Hardly an unbiased observer — Pereira was a member of the DPAC executive board that was dissolved last year, and subsequently sued the school district and interim superintendent over the matter. The whole basis of the suit, which Pereira admitted to raising the money for, was that BOE had no authority to dissolve the DPAC leadership structure, because it was a separate entity. Turned out that wasn’t true.
The suit was eventually dropped after a motion for a temporary restraining order was dismissed by a federal judge.
At no point during Pereira’s history lesson did she mention the reason executive board was dissolved was because the BOE attorney, Thomas Mooney of Shipman and Goodwin, believed DPAC leadership was violating the first amendment rights of parents and thought this left the BOE open for litigation.
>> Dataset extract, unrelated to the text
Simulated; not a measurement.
{"formula": "CsRbNpO4", "space_group": "I4mm", "property": "effective masses", "method": {"name": "r²SCAN without spin–orbit coupling or phonons, as the bare bands' conductivity masses, averaged over each edge's carriers at 300 K", "program": "The DFT code and BoltzTraP2 26.3.1"}, "notes": ["A carrier's mass is the harmonic mean over directions.", "The distance to the next band is the least at one k-point, among the states within 0.1 eV of the edge.", "The masses are averaged over magnetic domains.", "The moments are held in their order, which a real crystal may have lost at 300 K. Another order, even of nearly the same energy, can halve or double a heavy mass.", "Values are capped at 50 mₑ. A heavier mass is only rough, and the interpolation's noise can make it far too light.", "In reality an actinide's 5f bands are much changed by spin–orbit coupling and by correlation, which are left out, so the figures for any edge that is made of them are only a rough guide.", "The remaining notes are on the crystal's structure and ground state.", "A partly filled 5f shell has several states in r²SCAN, and a calculation can end in one that is up to 0.1 eV per atom above the lowest, with another gap and another ranking of the magnetic orders.", "The ground state's moments on neptunium are the spins alone, without the orbital moments that spin–orbit coupling brings. The real moments on neptunium, and their order, may be quite different, or they may vanish.", "r²SCAN puts the filled 5f levels of neptunium too high and the empty ones too low, so the real gap may be much wider than r²SCAN's, as it was by 1.5 to 2 eV in our tests of three dioxides.", "With spin–orbit coupling a gap in r²SCAN is usually too narrow, so it needn't be nearer the real one than the gap without.", "r²SCAN can choose the wrong magnetic order, or give one to a crystal that really has none."], "caution": "Some of these results are doubtful; see the notes after them.", "structure": {"cell": {"a": 4.354, "c": 14.531}, "sites": [["Cs", "2a", 0, 0, 0], ["Rb", "2a", 0, 0, 0.3046], ["Np", "2a", 0, 0, 0.6596], ["O", "2a", 0, 0, 0.5287], ["O", "2a", 0, 0, 0.7905], ["O", "4b", 0, 0.5, 0.1606]], "relaxed_in": "r²SCAN", "starting_structure": "a calculated one from the Alexandria database"}, "values": {"electron_mass_mₑ": 2.3, "electron_masses_by_direction_mₑ": {"in the ab plane": 1.5, "along c": "over 50"}, "electron_density_of_states_mass_mₑ": 7.1, "effective_density_of_conduction_states_at_300_K_per_cm3": 4.8e+20, "distance_to_the_next_conduction_band_of_its_spin_eV": 0.0, "hole_mass_mₑ": "over 50", "hole_masses_by_direction_mₑ": {"in the ab plane": "over 50", "along c": "over 50"}, "hole_density_of_states_mass_mₑ": 41, "effective_density_of_valence_states_at_300_K_per_cm3": 6.7e+21, "distance_to_the_next_valence_band_of_its_spin_eV": 0.35}, "ground_state": {"method": "r²SCAN", "program": "dft", "energy_above_hull_meV_per_atom": 5, "magnetic_order": "antiferromagnetic"}, "notes_on_the_results": {"notes": ["Electrons: 1.53 mₑ in the ab plane and 2100 along c, with a harmonic mean of 2.29. Their density-of-states mass, with all bands and valleys, is 7.10 mₑ. At the edge's own wavevector, the next band of its spin lies 0.01 eV higher. Among the states within 0.1 eV of the edge, that vertical distance falls to zero.", "Holes: 9300 mₑ in the ab plane and 49000 along c, with a harmonic mean of 13000. Their density-of-states mass, with all bands and valleys, is 41.4 mₑ. At the edge's own wavevector, the next band of its spin lies 0.94 eV lower. Among the states within 0.1 eV of the edge, that vertical distance falls to about 0.35 eV.", "The gap of these bands, 1.66 eV, is well under HSE06's, 3.39, so their edges may be other states than the real ones, or have other shapes.", "The magnetic cell is twice as large as the crystal's primitive cell. That folds the bands, so the next band can be the same one, brought from another wavevector."], "on_the_method": {"known_error": "We have no test on magnets or on bands as narrow as its holes', whose masses depend strongly on the functional, and whose real carriers often hop as small polarons."}}, "run_times": {"this_property": ["r²SCAN single point with band energies, 6 runs (14 atoms, 144 k-points, spin-polarised): from 51 s (bands at 42 k-points) to 3.8 min (bands at 320 k-points) on 16 vCPUs (Intel Xeon), summing to 13 min.", "BoltzTraP2, band interpolation and Boltzmann transport (14 atoms, 10 bands, 412 irreducible k-points): 6 s on 4 vCPUs (AMD EPYC).", "Together these used 3.6 vCPU-hours."]}}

Long time readers of the blog will remember that it was parents, mostly school PAC presidents, who fought for the reorganization of the DPAC. At the time, many parents felt the old executive board was disenfranchising them.
Unfortunately, It seems those old wounds never healed, with current DPAC members, many of them former members of the dissolved DPAC executive board, saying they feel that the new leadership board started off on the wrong foot.
“There has been a lot of contention,” said Rose Jone Clark, a new executive board member and Central High School PTSO president. “I’m outrageously disgusted by some of the conversations that have happened and the way the executive board is operating.”
Clark, wasn’t alone. Many of the other parent leaders present were upset and in favor of the proposal presented by Pereira. Of course, there’s always two sides to any story — unfortunately the other side was never given a fair shot to speak.
According to the DPAC President Jessica Martinez, the board members who organized the meeting never sent out notice to any school or DPAC leadership, saying she found out about the meeting by chance on Saturday, despite the fact the DPAC was only topic on the agenda.
This meeting was by no means spontaneous and has been rumored for months.
On Monday, Pereira is going to present a resolution to dissolve Bridgeport’s district wide parent organization, claiming there’s consensus…but is there?
While there may be some internal issues, do seven or eight parents speak for all of Bridgeport? How about the thousands that voted in PAC elections in February? Will this be another case of a loud minority snuffing out all other voices?